Work order: In the text below about Native Deen, what is the title of the song that tries to draw attention to biased portrayals of Muslims?

[Source text — start]

Hip Hop Trio Addresses Islamophobia In America

D.C. group Native Deen takes on the increasingly prevalent issue of bias against Muslims.

Hip Hop’s relationship with Islam, while undeniably present, has not been particularly highlighted within the genre. Several artists, including Talib Kweli, Lupe Fiasco, Freeway, and many other prominent artists practice the Islamic faith, even mentioning Islam in their music.

In the wake of the controversial New York Islamic center debate, as well a Time Magazine’s inquiry, “Is America Islamophobic?” (which would later lead to other media outlets proposing the same question), a Hip Hop group from Washington D.C. is making Islam the center of their music. Native Deen, a well known group in the D.C. area highlights American fear of Islam, and asserts that American focus on the religion leans towards the extremities.

“As American Muslims, we feel like our voices have been drowned out by the extremists on both sides,” said Abdul Malik Ahmad, one of three members in the group. “We have always called to the middle path, but moderate voices like ours don’t make headline news. As musicians, we know the power of music and hope to reach out to our fellow Americans through this song.”

The aforementioned song, “My Faith My Voice” attempts to bring focus to the biased portrayals of Muslims both in America and abroad.

Native Deen’s album The Remedy will release next month.

[Source text — finish]
[Dataset — start]

ScCoNiGe2 (I-4m2, no. 119) by PET-OMat-S (machine-learned potential) (remark: without LO-TO splitting) -> highest zone-center phonon frequency 292 cm-1
SnSi3CGe3 (Amm2, no. 38) by GGA-PBEsol (remark: without LO-TO splitting) -> highest zone-center phonon frequency 640 cm-1
Lu2S2Te (Immm, no. 71) by GGA-PBEsol (remark: without LO-TO splitting) -> highest zone-center phonon frequency 318 cm-1
YIrZn (Cmcm, no. 63) by GGA-PBEsol (remark: without LO-TO splitting) -> highest zone-center phonon frequency 213 cm-1
SrRh2SiGe (P4/nmm) by GGA-PBEsol (remark: without LO-TO splitting) -> highest zone-center phonon frequency 378 cm-1
YMn2PN (Cmcm, no. 63) by PET-OMat-S (machine-learned potential) (remark: without LO-TO splitting) -> highest zone-center phonon frequency 724 cm-1
Pt4NiAg (P4/mmm, no. 123) by EAM (force field) (remark: without LO-TO splitting) -> highest zone-center phonon frequency 230 cm-1
LaNi4Zn2 (I4/mmm) by GGA-PBEsol (remark: without LO-TO splitting) -> highest zone-center phonon frequency 270 cm-1
PtPd4Ni4 (I4/mmm, no. 139) by EAM (force field) (remark: without LO-TO splitting) -> highest zone-center phonon frequency 223 cm-1
InAl4PSb4 (I-4, no. 82) by GGA-PBEsol (remark: without LO-TO splitting) -> highest zone-center phonon frequency 386 cm-1
NiAgCu2Al6 (P3m1, no. 156) by GGA-PBEsol (remark: without LO-TO splitting) -> highest zone-center phonon frequency 367 cm-1
HgZn3STe3 (Amm2, no. 38) by Stillinger-Weber (force field) (remark: without LO-TO splitting) -> highest zone-center phonon frequency 404 cm-1
Ti2TaBi (P4/mmm) by GGA-PBEsol (remark: without LO-TO splitting) -> highest zone-center phonon frequency 238 cm-1
ZrMoN2 (P31m, no. 157) by PET-OMat-S+D3(BJ) (machine-learned potential) (remark: without LO-TO splitting) -> highest zone-center phonon frequency 669 cm-1
Au3In4Sn2 (I-4m2, no. 119) by GGA-PBEsol (remark: without LO-TO splitting) -> highest zone-center phonon frequency 142 cm-1
Ta2WC3 (I4/mmm, no. 139) by GGA-PBEsol (remark: without LO-TO splitting) -> highest zone-center phonon frequency 686 cm-1
Co3Pt2Ni4 (C2/m, no. 12) by EAM (force field) (remark: without LO-TO splitting) -> highest zone-center phonon frequency 286 cm-1
CrCo2 (Cmcm, no. 63) by GGA-PBEsol (remark: without LO-TO splitting) -> highest zone-center phonon frequency 319 cm-1
Hf2TiS5Se (Cm, no. 8) by rVV10 (remark: without LO-TO splitting) -> highest zone-center phonon frequency 326 cm-1
Bi3AsTe3 (P21/m) by GGA-PBEsol (remark: without LO-TO splitting) -> highest zone-center phonon frequency 145 cm-1
Hf3NbCN2 (I4mm, no. 107) by MACE-MPA-0 (machine-learned potential) (remark: without LO-TO splitting) -> highest zone-center phonon frequency 544 cm-1
ZrReSe4 (C2/m, no. 12) by rVV10 (remark: without LO-TO splitting) -> highest zone-center phonon frequency 267 cm-1
VWCr2 (Fm-3m) by GGA-PBEsol (remark: without LO-TO splitting) -> highest zone-center phonon frequency 314 cm-1
Nb4CuGaC2 (P-6m2, no. 187) by MACE-MPA-0 (machine-learned potential) (remark: without LO-TO splitting) -> highest zone-center phonon frequency 515 cm-1
V8Ir (I4/mmm) by SevenNet-l3i5 (machine-learned potential) (remark: without LO-TO splitting) -> highest zone-center phonon frequency 268 cm-1
ordered Zr0.5Ti1.5N (Amm2, no. 38) by MACE-MPA-0 (machine-learned potential) (remark: without LO-TO splitting) -> highest zone-center phonon frequency 548 cm-1
PoHgSe2 (C2/m) by rVV10 (remark: without LO-TO splitting) -> highest zone-center phonon frequency 193 cm-1
Sn2PtSe6 (C2/m, no. 12) by rVV10 (remark: without LO-TO splitting) -> highest zone-center phonon frequency 213 cm-1
Fe3Si4 (C2/m, no. 12) by SevenNet-l3i5 (machine-learned potential) (remark: without LO-TO splitting) -> highest zone-center phonon frequency 465 cm-1
GaBP2 (P3m1, no. 156) by GGA-PBEsol (remark: without LO-TO splitting) -> highest zone-center phonon frequency 726 cm-1
CaZnPtGe2 (I-4m2, no. 119) by PET-OMat-S (machine-learned potential) (remark: without LO-TO splitting) -> highest zone-center phonon frequency 231 cm-1
Ir2CoAl (P3m1) by MACE-MPA-0 (machine-learned potential) (remark: without LO-TO splitting) -> highest zone-center phonon frequency 306 cm-1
{"compound": "K3PdHS2O6Cl2", "space_group": "Cmc21", "method": "r²SCAN", "theoretical least direct gap [eV]": 2.61}
{"compound": "Rb₄H₂ClF", "space_group": "P2/m", "method": "HSE06", "theoretical least direct gap [eV]": 4.45, "theoretical band gap with spin-orbit coupling [eV]": 4.25}
{"compound": "SnPO₄", "space_group": "P2₁/c", "method": "HSE06", "theoretical least direct gap [eV]": 4.89, "theoretical band gap with spin-orbit coupling [eV]": 4.77, "theoretical least direct gap with spin-orbit coupling [eV]": 4.88}
{"compound": "AgBSe₂", "space_group": "P2₁", "method": "HSE06", "theoretical least direct gap [eV]": 1.73, "theoretical band gap with spin-orbit coupling [eV]": 1.68}
{"compound": "Ba₄TiRe₂O₁₂", "space_group": "R3̄m", "method": "HSE06", "theoretical least direct gap [eV]": 0.90}
{"compound": "KSr₂UO₅", "space_group": "Immm", "method": "HSE06", "theoretical least direct gap [eV]": 3.61}
{"compound": "NaLiHfO3", "space_group": "C2/c", "method": "HSE06", "theoretical least direct gap [eV]": 6.26, "theoretical band gap with spin-orbit coupling [eV]": 6.13, "theoretical least direct gap with spin-orbit coupling [eV]": 6.26}
{"compound": "Tl₂CdNpS₄", "space_group": "P2/m", "method": "r²SCAN+rVV10", "theoretical least direct gap [eV]": 0.97, "theoretical band gap with spin-orbit coupling [eV]": 0.83}
{"compound": "CsEuBrCl2", "space_group": "P4/mbm", "method": "HSE06", "theoretical least direct gap [eV]": 3.19}
{"compound": "alpha-Sr₂VO₄", "method": "GW (G0W0@r²SCAN)", "theoretical least direct gap [eV]": 1.57, "theoretical band gap with spin-orbit coupling [eV]": 1.36, "quasiparticle weight at valence top": 0.70, "quasiparticle weight at conduction bottom": 0.70, "observed": "Sr2VO4 (I4/mmm): band gap = 0.2 eV (film, optical conductivity)"}
{"compound": "Cs2LiLuCl6", "space_group": "Fm-3m", "method": "HSE06", "theoretical least direct gap [eV]": 6.72, "theoretical band gap with spin-orbit coupling [eV]": 6.64}
{"compound": "C₆H₅AgN₂O₂S", "space_group": "P2₁/c", "method": "HSE06", "theoretical least direct gap [eV]": 3.59, "theoretical band gap with spin-orbit coupling [eV]": 3.52}
{"compound": "LaAlO₃ (lanthanum aluminum oxide)", "space_group": "Imma", "method": "GW (G0W0@r²SCAN)", "theoretical least direct gap [eV]": 5.75, "quasiparticle weight at valence top": 0.78, "quasiparticle weight at conduction bottom": 0.84, "theoretical band gap with spin-orbit coupling [eV]": 5.72, "theoretical least direct gap with spin-orbit coupling [eV]": 5.72, "observed": "LaAlO3 (perovskite): band gap = 5.6 eV (d-state bandgap); LaAlO3 (perovskite, R-3c): band gap = 5.6 eV"}
{"compound": "C₁₁H₁₁NO₄S", "space_group": "P1̄", "method": "r²SCAN+rVV10", "theoretical least direct gap [eV]": 2.52}
{"compound": "FeC₄PH₁₂Br₄", "space_group": "F4̄3m", "method": "HSE06", "theoretical least direct gap [eV]": 3.30}
{"compound": "SrCr₃(P₂O₇)₂", "space_group": "P2₁/c", "method": "HSE06", "theoretical least direct gap [eV]": 3.85}
{"compound": "CaYCuTe₂Se", "space_group": "Cmcm", "method": "HSE06", "theoretical least direct gap [eV]": 1.60, "theoretical band gap with spin-orbit coupling [eV]": 1.01, "theoretical least direct gap with spin-orbit coupling [eV]": 1.46}
{"compound": "RbEr₂Cu₃Se₅", "space_group": "Cmcm", "method": "HSE06", "remark": "4f levels left out", "theoretical least direct gap [eV]": 2.24}
{"compound": "K₃UGe₂O₈", "space_group": "P3̄m1", "method": "HSE06", "theoretical least direct gap [eV]": 3.85}
{"compound": "tetragonal YNbO4", "space_group": "I41/a", "method": "HSE06", "theoretical least direct gap [eV]": 5.64, "theoretical band gap with spin-orbit coupling [eV]": 5.46, "observed": "YNbO4 (C2/c): band gap = 4.1 eV, band gap = 4.1 eV (powder, absorption edge and luminescence excitation)"}
{"compound": "Rb₄SiS₄", "space_group": "P4₂/nmc", "method": "HSE06", "theoretical least direct gap [eV]": 3.85, "theoretical band gap with spin-orbit coupling [eV]": 3.83}
{"compound": "LiFeSe₄O₁₀", "space_group": "Pnc2", "method": "HSE06", "theoretical least direct gap [eV]": 2.93}
{"compound": "Al₁₀Si₂O₁₉", "space_group": "Cmc2₁", "method": "HSE06", "theoretical least direct gap [eV]": 5.36, "theoretical band gap with spin-orbit coupling [eV]": 5.33}
{"compound": "C₁₂H₁₂Cu₃N₈", "space_group": "P1̄", "method": "HSE06", "theoretical least direct gap [eV]": 3.14}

First-principles data

We ran HSE06 on r2SCAN geometries on an O atom (bonded to 1 In and 2 Ga; 2.65 Å from the defect) at an O vacancy (charge 0; the missing O was bonded to 2 In, 1 Ga and 1 Zn; nearest metals In at 1.8 Å, Zn at 1.9 Å, Ga at 2.2 Å, In at 2.7 Å and Zn at 3.2 Å) in amorphous InGaZnO4 (remark: such values missed their lab check; a learned potential made the glass) and found that its electric quadrupole coupling constant C_Q of the O-17 nucleus is 6.10 MHz. We ran scalar-relativistic r2SCAN on a pair of neutral Rb atoms in vacuum (lowest electronic state found, classical scattering by the repulsive part of the potential, by centre-of-mass energy) (remark: not checked against measurements) and found that its elastic momentum-transfer cross section Qm at 100 eV is 5.38 Å², its elastic momentum-transfer cross section Qm at 300 eV is 3.09 Å², its elastic momentum-transfer cross section Qm at 1000 eV is 1.55 Å² and its elastic momentum-transfer cross section Qm at 3000 eV is 0.813 Å². When the gas-phase ligand exchange MoOF4 + Si2H6 → MoH(O)F3 + SiH3SiH2F is calculated with ωB97M-V//ωB97X-D3(BJ) (ωB97X-V for some structures) (remark: not checked against measurements), the activation enthalpy ΔH‡ at 298 K for the singlet pathway from isolated reactants is 76.7 kJ/mol. We ran ωB97M-V/SMD//B3LYP-D4 on the transition state of the first step of aqueous silicon–nitrogen bond cleavage by OH⁻ in the silicon nitride model compound Si(OH)3–NHSi(OH)3 (3 further explicit waters, etchant at 1 mol/L, associative path; at this point: Si-O forms and H transfer) and found that its Wiberg bond index (WBI) for the Si-N bond to the departing group is 0.79, its charge of the central Si in Knizia's intrinsic atomic orbital scheme is 1.84 e, its intrinsic atomic orbital (IAO) charge of the departing nitrogen is -1.22 e and its Wiberg bond index (WBI) for the incipient Si–O bond is 0.23. We ran r2SCAN ΔSCF on r2SCAN+rVV10 geometries on a Si atom (in C3H9Si; bonded to 3 C, and to O of the surface) of reacted SiMe3Cl (split into C3H9Si (on O) and Cl (on Mg)) on bare, unpassivated (100) MgO (coverage 0.71 per nm²) (remark: its lab check passed, but had no case like this; other products may be lower) and found that its binding energy Eb of the silicon 2p3/2 level with respect to the vacuum level of the surface without adsorbates (calibrated to one measured line) is 105.55 eV. When the reaction Br* + H* → HBr(g) (recombinative desorption) at two bonded surface atoms (Ge-Br and Ge-H) on H-covered Si(110) surface, apart from the reacting sites (1.25 nm² cell) is calculated with HSE06-D3(BJ)//r2SCAN+rVV10 with a ωB97M-V cluster correction (remark: r2SCAN+rVV10 missed its lab check on barriers), the activation energy is 2.18 eV, the reverse activation energy from the adsorbed products is 0.13 eV and the overall energy barrier including desorption (largest rise from any state to a later one) is 2.44 eV. When an O atom (bonded to 2 In, 1 Ga and 1 Zn; 3.90 Å from the defect) at interstitial H (charge -1; as H on metal; nearest metals In at 1.8 Å, In at 2.5 Å, In at 2.9 Å, Zn at 3.3 Å and Zn at 3.5 Å) in amorphous 4:1:1 indium-gallium-zinc oxide is calculated with r2SCAN (remark: not checked against measurements; a learned potential made the glass; usually not the lowest form at this charge; includes a lasting rearrangement of the glass; without the cell's charged background, about 0.2 eV higher per unit of positive charge; with the core hole its sign may differ), the initial-state contribution to the O 1s binding energy shift from the average over O atoms in the defect-free film is 0.18 eV and the initial-state O 1s core-level binding energy shift relative to the same atom in the defect-free structure is -0.09 eV. We ran HSE06 on GaN (wurtzite), Mg content 25% and Mo content 8.33% of cation sites (stress-free, one quasi-random Ga32Mg12Mo4N48 cell) (remark: not checked against measurements) and found that its open-circuit LA velocity along c, vL^D is 7.38 km/s.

Calculated properties

We ran r2SCAN on N incorporated on the S sublattice (site 1 of 2) in monoclinic Nb2S in C2/m, #12 (1 in 12) and found that its unit-cell parameter a is 13.77 Å, its b-axis lattice constant is 3.347 Å, its lattice parameter c is 9.097 Å, its average distance from the dopant site to its 6 nearest neighbors is 2.330 Å and its change in cell volume per atom is -1.363 %.

We ran LDA on a (001)-oriented monoclinic In2O3 surface in C2/m, #12 (19.8 Å film) and found that its ionisation energy is 6.7 eV. Measurements on In2O3 (Ia-3) find an ionisation energy of 8.15 eV.

When Mn substituting for W in NbWIr6 in P-6m2 (1 in 6) is calculated with PBEsol, the substitution energy E_sub is 1.1 eV.

When a neutral Pt interstitial in Pt3Ag3Te8 in R-3m (28-atom cell, from the pure elements) is calculated with optB88-vdW (remark: doubtful: it includes the strain energy of another functional's geometry), the defect formation enthalpy ΔHf is -0.2 eV.

We ran r2SCAN+SOC on a (110)-oriented orthorhombic CaYPt2 surface in Amm2, #38 (10.0 Å film) and found that its electronic DOS in a window of about ±0.2 eV centered on the Fermi energy is 0.476 states/eV per atom.

We ran PBEsol on the (10-10) surface of KGdTe2 in R-3m (7.7 Å film) and found that its net magnetization is 1.8 μB/atom.

We ran BEEF-vdW on H incorporated on the O sublattice in scheelite HfGeO4 (1 in 16) and found that its computed largest eigenvalue gap in the neighborhood of the Fermi level is 2.392 eV and its computed HOMO-LUMO energy gap ΔEHL is 0.242 eV.

When a (100)-oriented tetragonal Rb2AgAuH6 surface in I4/mmm, #139 (8.7 Å film) is calculated with MS-PBEl, the ionisation energy is 4.8 eV.

We ran PBEsol on In incorporated on the Mg sublattice in orthorhombic SrMg2Rh in Cmcm, #63 (1 in 16) and found that its substitution energy E_sub is -0.5 eV.

We ran r2SCAN+rVV10 on a neutral Ge vacancy (site 4 of 4) in tetragonal Ge3Si2 in I-4m2, #119 (30-atom cell, Ge-rich) and found that its defect formation enthalpy ΔHf is 3.9 eV.

When Ti incorporated on the Zn sublattice in sphalerite (ZnS) (1 in 16) is calculated with PBEsol, the substitution energy E_sub is 0.6 eV.

When orthorhombic Cd2Hg4Zn6Te9Se3 in Fmm2, #42 is calculated with HSE06 (remark: doubtful: it includes the strain energy of another functional's geometry), the mixing enthalpy with respect to Pmm2 CdHg2Zn3Se6 and Pmm2 CdHg2Zn3Te6 is 3.233 meV per atom.

We ran HSE12 on cubic CaMn7O12 in Im-3, #204 (remark: not the ground state) and found that its maximum site-projected spin moment is 3.614 μ_B.

We ran HSE06 on Cu substituting for Zn (site 3 of 3) in Hg3Zn3S4Se2 in Pmm2 (1 in 6) and found that its computed largest eigenvalue gap in the neighborhood of the Fermi level is 0.900 eV and its computed HOMO-LUMO energy gap ΔEHL is 0.000 eV.

When S incorporated on the N sublattice (site 6 of 6) in monoclinic HfTa3N6 in P2_1/m, #11 (1 in 24) is calculated with TASK, the electronic DOS in a window of about ±0.4 eV centered on the Fermi energy is 0.210 states/eV per atom.

We ran N12 on a neutral W vacancy (site 2 of 3) in tetragonal NbW6Mo in P4/mmm, #123 (32-atom cell) and found that its electronic DOS in a window of about ±0.4 eV centered on the Fermi energy is 0.536 states/eV per atom.

We ran HSE06 on the neutral H interstitial in monoclinic In2Al4P5Sb in Cm, #8 (36-atom cell, from the pure elements) (remark: doubtful: it includes the strain energy of another functional's geometry) and found that its defect formation enthalpy ΔHf is 2.1 eV.

We ran r2SCAN on monoclinic MoWPt4Ni3 in Cm, #8 and found that its formation energy per atom is -0.2 eV/atom.

When SbPbF7 in P-1 is calculated with HSE06, the computed largest eigenvalue gap in the neighborhood of the Fermi level is 5.515 eV and the computed HOMO-LUMO energy gap ΔEHL is 5.515 eV.

We ran r2SCAN+SOC on Ag incorporated on the In sublattice in tetragonal Ir3InAl2 in P4/mmm, #123 (1 in 4) and found that its electronic DOS in a window of about ±0.4 eV centered on the Fermi energy is 0.257 states/eV per atom.

When a neutral Pt vacancy in monoclinic Mo9Pt2Ag in P2/m, #10 (24-atom cell) is calculated with PBEsol, the electronic DOS in a window of about ±0.4 eV centered on the Fermi energy is 0.817 states/eV per atom.

We ran HSE12s on Pt substituting for In (6-fold site) in In3Se4 in R-3m (1 in 12) and found that its electronic DOS in a window of about ±0.4 eV centered on the Fermi energy is 0.126 states/eV per atom.

We ran rVV10 on an isolated sheet of monoclinic MgMoO4 in C2/c, #15 (2 layers) and found that its EA is 5.2 eV.

We ran MS-PBEl on L12 TaIr3 in Pm-3m (remark: doubtful: it includes the strain energy of another functional's geometry) and found that its formation energy per atom is -0.7 eV/atom.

[Dataset — finish]

Answer to this exercise: “My Faith My Voice”